Rules for Writing in Spanish: You're Not Speaking English Now!

written by: Larry M. Lynch • edited by: Tricia Goss • updated: 1/5/2012

Why is writing in Spanish and translating from English or English from Spanish so baffling to learners of either language? The structure and word order of Spanish often does not correspond to the sentence structure and word order of English.

  • slide 1 of 4

    Knowing the Rules

    Ever try writing letters in Spanish or preparing a report, essay or composition without knowing the rules for writing in Spanish? How about using one of those online “translation" programs to convert a paper written in English to Spanish? I f you really want a hoot, try using an online translation program to convert a Spanish text into English. You are likely to come up with a nonsensical mish-mash that will make “Jabberwocky" look like Nobel-prize-winning prose.

    Computer-based translations of some languages are a snap, so why all the problems with Spanish to English translations and writing in Spanish? Despite the apparent “relationship" between Spanish and English, there are a myriad of differences grammatically which show that English and Spanish are not, in fact, closely related. Spanish is a true Romance (Italic / Latin) language family group language along with Italian, Portuguese, French, Provencal, Catalan, and Romanian. Yes, Romanian! English on the other hand, is a de facto relative of the Germanic (Low German) language family which includes modern-day Low German, Dutch, Flemish, Frisian, and Afrikaans. Add High German into the mix and the Yiddish language comes into play as well. Knowing the linguistic roots of Spanish and the origins of English, you’d hardly expect the languages to be similar at all. It’s no wonder the sentence structures of the two languages can be so dissimilar.

  • slide 2 of 4

    Sentence Structure

    To better understand how to structure a sentence in Spanish, let’s look at some practical examples of just how sentence structure in the two languages works. First, we’ll examine the use of word order.

    English: The student is intelligent.

    This word order of: article, subject noun, verb and adjective (complement) is pretty straightforward in English.

    Now though, let’s look at how you can write this in Spanish.

    Spanish: El estudiante es inteligente.

    Here, we duplicate the original sentence structure of English. So far, so good. But now we come to the payoff. The following are also correctly structured sentences in Spanish – but some would not work in English.

    Spanish: Es inteligente el estudiante.

    The word order here is verb, adjective, article, subject noun.

    Es el estudiante inteligente.

    The word order here now is verb, article, subject noun, adjective.

    Inteligente es el estudiante.

    The word order found here is adjective, verb, article, subject noun.

    Placing the verb first in a sentence usually indicates the formation of a question or interrogative, although this may not necessarily be true in Spanish as it may also indicate a conclusion.

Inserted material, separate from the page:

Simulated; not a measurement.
{"formula": "Li2TaO3", "space_group": "C2/m", "property": "electronic permittivity and Born charges", "method": {"name": "HSE06 perturbation theory, with the ions held, on the structure from r²SCAN", "program": "dft", "known_error": "In our tests of HSE06 on 19 crystals without moments, the electronic permittivity was typically 2% from the measured one, and at worst 35% too low."}, "notes": ["The indices and the reflectance, at normal incidence, hold well below the gap and above the vibrations, and the polarisability is by Clausius and Mossotti's relation. A single permittivity is a mean over directions, and the single index and the reflectance follow from the mean electronic permittivity. The principal indices are listed lowest first, and the birefringence is their spread.", "Tensors have x along a and y in the plane of a and b, and a Born tensor is that of the atom at its site's listed position, with a row for each direction of the field. An element's sites are numbered in the structure's order.", "The structure's stability wasn't tested in HSE06.", "The values leave out spin–orbit coupling."], "caution": "Some of these results are doubtful; see the notes after them.", "structure": {"cell": {"a": 5.231, "b": 8.78, "c": 5.247, "beta": 108.02}, "sites": [["Li", "2a", 0, 0, 0], ["Li", "2d", 0, 0.5, 0.5], ["Li", "4g", 0, 0.3443, 0], ["Ta", "4h", 0, 0.15, 0.5], ["O", "4i", 0.2545, 0, 0.765], ["O", "8j", 0.2365, 0.1743, 0.274]], "relaxed_in": "r²SCAN", "starting_structure": "a calculated one from the Alexandria database"}, "values": {"electronic_permittivity": 4.45, "refractive_index": 2.11, "principal_refractive_indices": [1.816, 2.054, 2.415], "birefringence": 0.599, "reflectance_below_the_gap": 0.127, "electronic_polarisability_Å3_per_formula_unit": 7.32, "electronic_permittivity_tensor": [[4.2, 0, -0.13], [0, 5.83, 0], [-0.13, 0, 3.32]], "born_charges_e": [{"site": "Li1", "mean": 1.16, "tensor": [[0.78, 0, -0.09], [0, 1.14, 0], [-0.08, 0, 1.56]]}, {"site": "Li2", "mean": 1.06, "tensor": [[1.34, 0, 0.1], [0, 1.27, 0], [-0.01, 0, 0.58]]}, {"site": "Li3", "mean": 1.27, "tensor": [[1.2, 0, -0.03], [0, 1.05, 0], [0.08, 0, 1.57]]}, {"site": "Ta", "mean": 3.91, "tensor": [[5.29, 0, -0.58], [0, 3.46, 0], [-0.46, 0, 2.98]]}, {"site": "O1", "mean": -1.64, "tensor": [[-1.78, 0, -0.5], [0, -1.21, 0], [-0.38, 0, -1.92]]}, {"site": "O2", "mean": -2.33, "tensor": [[-2.88, -0.69, 0.55], [-1.44, -2.25, -0.27], [0.41, -0.2, -1.85]]}]}, "ground_state": {"method": "r²SCAN", "program": "dft", "energy_above_hull_meV_per_atom": 103, "magnetic_order": "none"}, "notes_on_the_results": {"notes": ["Where the gap without exact exchange is narrow or closed, as it is here, HSE06's electronic permittivity can be far off.", "The remaining notes are on the crystal's structure and ground state.", "At its size, the gap in r²SCAN is typically 20 to 40% too narrow, by our tests, and can be under half the real one."]}, "run_times": {"this_property": ["HSE06 single point (12 atoms, 84 k-points): 16 s on 16 vCPUs (AMD EPYC).", "HSE06 DFPT permittivity and Born charges with their ground state (12 atoms, 84 k-points, further k-points of its own for the field's response): 45 s on 16 vCPUs (AMD EPYC).", "Together these used 16 vCPU-minutes."]}}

    Word order in a sentence can be used to shift emphasis from one grammatical element to another, especially as the sentence complexity increases by the use of additional words and lexical phrases. In Spanish then, several different word orders are usually possible, but may or may not convey a slight shift in meaning.

  • slide 3 of 4

    Word Order Shifts Emphasis

    Let’s look at another example of using word order for writing in Spanish to shift emphasis in a sentence.

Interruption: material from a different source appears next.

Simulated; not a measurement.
{"formula": "Sr2ZnIn8", "space_group": "P4/mmm", "property": "electric field gradients and quadrupole couplings", "method": {"name": "r²SCAN", "program": "dft", "known_error": "In our tests on 74 crystals, 83 quadrupole couplings of various elements lay typically 10% from the measured ones, and within 25% four times in five, though small ones can be far off."}, "notes": ["The gradients are for atoms at rest. Vzz is the tensor's principal value of largest size. A coupling is the size of eQVzz/h, for the isotope's tabulated quadrupole moment Q (Stone, IAEA, INDC(NDS)-0833, 2021). A site's number counts its element's sites in the structure's order.", "Spin–orbit coupling is left out, which can move the gradients at and beside In. In our tests it moved some heavy elements' by next to nothing, and Bi's in Bi₂Se₃ by over half."], "caution": "Some of these results are doubtful; see the notes after them.", "structure": {"cell": {"a": 4.901, "c": 12.328}, "sites": [["Sr", "2g", 0, 0, 0.3091], ["Zn", "1a", 0, 0, 0], ["In", "2e", 0, 0.5, 0.5], ["In", "2h", 0.5, 0.5, 0.2941], ["In", "4i", 0, 0.5, 0.1233]], "relaxed_in": "r²SCAN", "starting_structure": "a guess, made by putting other elements into a known structure and scaling its cell"}, "values": {"sites": {"Sr": {"Vzz_1e21_V_per_m2": null}, "Zn": {"Vzz_1e21_V_per_m2": -0.74, "asymmetry": 0.0, "isotope": "67Zn", "quadrupole_coupling_size_MHz": 2.17, "highest_NQR_line_MHz": 0.652}, "In1": {"Vzz_1e21_V_per_m2": 8.02, "asymmetry": 0.96, "Vzz_axis": "at right angles to c", "isotope": "115In", "quadrupole_coupling_size_MHz": 150, "highest_NQR_line_MHz": 23.0}, "In2": {"Vzz_1e21_V_per_m2": 7.15, "asymmetry": 0.0, "Vzz_axis": "along c", "isotope": "115In", "quadrupole_coupling_size_MHz": 133, "highest_NQR_line_MHz": 22.2}, "In3": {"Vzz_1e21_V_per_m2": 8.27, "asymmetry": 0.46, "Vzz_axis": "at right angles to c", "isotope": "115In", "quadrupole_coupling_size_MHz": 154, "highest_NQR_line_MHz": 25.3}}}, "ground_state": {"method": "r²SCAN", "program": "dft", "energy_above_hull_meV_per_atom": 92, "magnetic_order": "none"}, "notes_on_the_results": {"notes": ["In 10²¹ V/m², Vzz comes out as +0.33 (asymmetry 0.00) at Sr. That isn't given as a value, since it changes much with the k-points.", "By Löwdin's projections, In1's p orbital along the axis of Vzz holds 0.49 electrons, and the two across it 0.64 each on average; In2's p orbital along the axis of Vzz holds 0.57 electrons, and the two across it 0.67 each on average; In3's p orbital along the axis of Vzz holds 0.55 electrons, and the two across it 0.74 each on average. These counts move charge from anions to cations, so they compare only between sites with like neighbours, and to about 0.03 electron. In our tests an imbalance of under 0.2 electron followed the gradient poorly.", "At Zn, a coarser mesh of k-points may change the gradient by up to a quarter, or by 0.04 × 10²¹ V/m² where it is small.", "Where the asymmetry is near 1, Vzz's sign and axis say little."]}, "run_times": {"this_property": ["r²SCAN single point with electric field gradients (11 atoms, 648 k-points): 15 s on 16 vCPUs (Intel Xeon).", "r²SCAN single point with electric field gradients (11 atoms, 294 k-points): 17 s on 4 vCPUs (Intel Xeon).", "r²SCAN single point (11 atoms, 294 k-points): 58 s on 4 vCPUs (Intel Xeon).", "Together these used 9.0 vCPU-minutes."]}}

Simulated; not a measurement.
{"formula": "Ca4RhSn8", "space_group": "Pmm2", "property": "Bader charges", "method": {"name": "r²SCAN, with Bader's analysis of the density", "program": "our DFT code", "known_error": "In our tests on over 100 crystals, our DFT code's and VASP's mean charges of an element differed by 0.01 e in the median, and by about 0.3 e at most, in perchlorates, where our DFT code's match a calculation with all the electrons."}, "notes": ["Sites are numbered by element in the order of the structure's list, and are given only where an element's atoms differ by 0.05 e or more.", "A Bader charge is not an oxidation state: in a salt it's usually smaller, and in an alloy it also counts how the atoms share the space.", "Our own script averages the atoms' charges, and gives any maximum of the density on a bond between two like atoms of a non-metal or metalloid to those atoms.", "Electrons between the atoms, as in an electride, count as an atom's unless the density has a maximum there.", "The values leave out spin–orbit coupling."], "structure": {"cell": {"a": 4.524, "b": 4.676, "c": 16.388}, "sites": [["Ca", "1a", 0, 0, 0], ["Ca", "1b", 0, 0.5, 0.4814], ["Ca", "1c", 0.5, 0, 0.1755], ["Ca", "1d", 0.5, 0.5, 0.6938], ["Rh", "1a", 0, 0, 0.7893], ["Sn", "1a", 0, 0, 0.333], ["Sn", "1a", 0, 0, 0.6319], ["Sn", "1b", 0, 0.5, 0.1537], ["Sn", "1b", 0, 0.5, 0.8621], ["Sn", "1c", 0.5, 0, 0.5188], ["Sn", "1c", 0.5, 0, 0.8611], ["Sn", "1d", 0.5, 0.5, 0.0166], ["Sn", "1d", 0.5, 0.5, 0.3167]], "relaxed_in": "r²SCAN", "starting_structure": "a calculated one from the Alexandria database"}, "values": {"mean_charges_e": {"Ca": 1.35, "Rh": -1.14, "Sn": -0.53}, "charges_of_unlike_sites_e": {"Ca1": 1.29, "Ca2": 1.36, "Ca3": 1.32, "Ca4": 1.43, "Sn1": -0.43, "Sn2": -0.77, "Sn3": -0.9, "Sn4": -0.08, "Sn5": -0.82, "Sn6": 0.0, "Sn7": -0.82, "Sn8": -0.45}, "mean_basin_volumes_Å3": {"Ca": 15.0, "Rh": 24.4, "Sn": 32.8}}, "ground_state": {"method": "r²SCAN", "program": "our DFT code", "energy_above_hull_meV_per_atom": 104, "magnetic_order": "none"}, "run_times": {"this_property": ["Our DFT code, r²SCAN single point with Bader charges (13 atoms, 256 k-points): 18 s on 16 vCPUs (AMD EPYC)."]}}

    English: Juan Jose sang a song for his Mother.

    The word order here is: subject, verb, article, direct object, prepositional phrase.

    Spanish: Juan José canto una canción para su madre.

    Once again, we have the same word order in both languages for this sentence. Again, we can alter the word order of writing in Spanish, as illustrated by these examples. Note the changing placement of the prepositional phrase in Spanish, in particular.

    Canto Juan José una canción para su madre. Juan José canto para su madre una canción. Para su madre canto Juan José una canción.

    In addition to these possibilities, there are still more which are possible. It’s certainly less of a surprise now why there can be such confusion between writing in Spanish and English.

  • slide 4 of 4

    More on Altering Word Order

    Word order in Spanish can be altered for:

    • A change of meter and rhyme as in poetry
    • Dramatic effect
    • Altering meter of the sentence or phrase as in a song
    • Establishing other poetic effects
    • Altering the emphasis of the sentence elements

    Thinking about these aspects of writing in Spanish will help you to learn Spanish with less confusion and fewer errors. Spanish language learners should not think of Spanish as only having the structure of the English language. Instead, they should be open to the increased possibilities obtainable through the use of changes in Spanish word order. Many of the rules for writing in Spanish transfer to and are valid for other linguistic family language members, making the learning and use of these rules a valuable tool.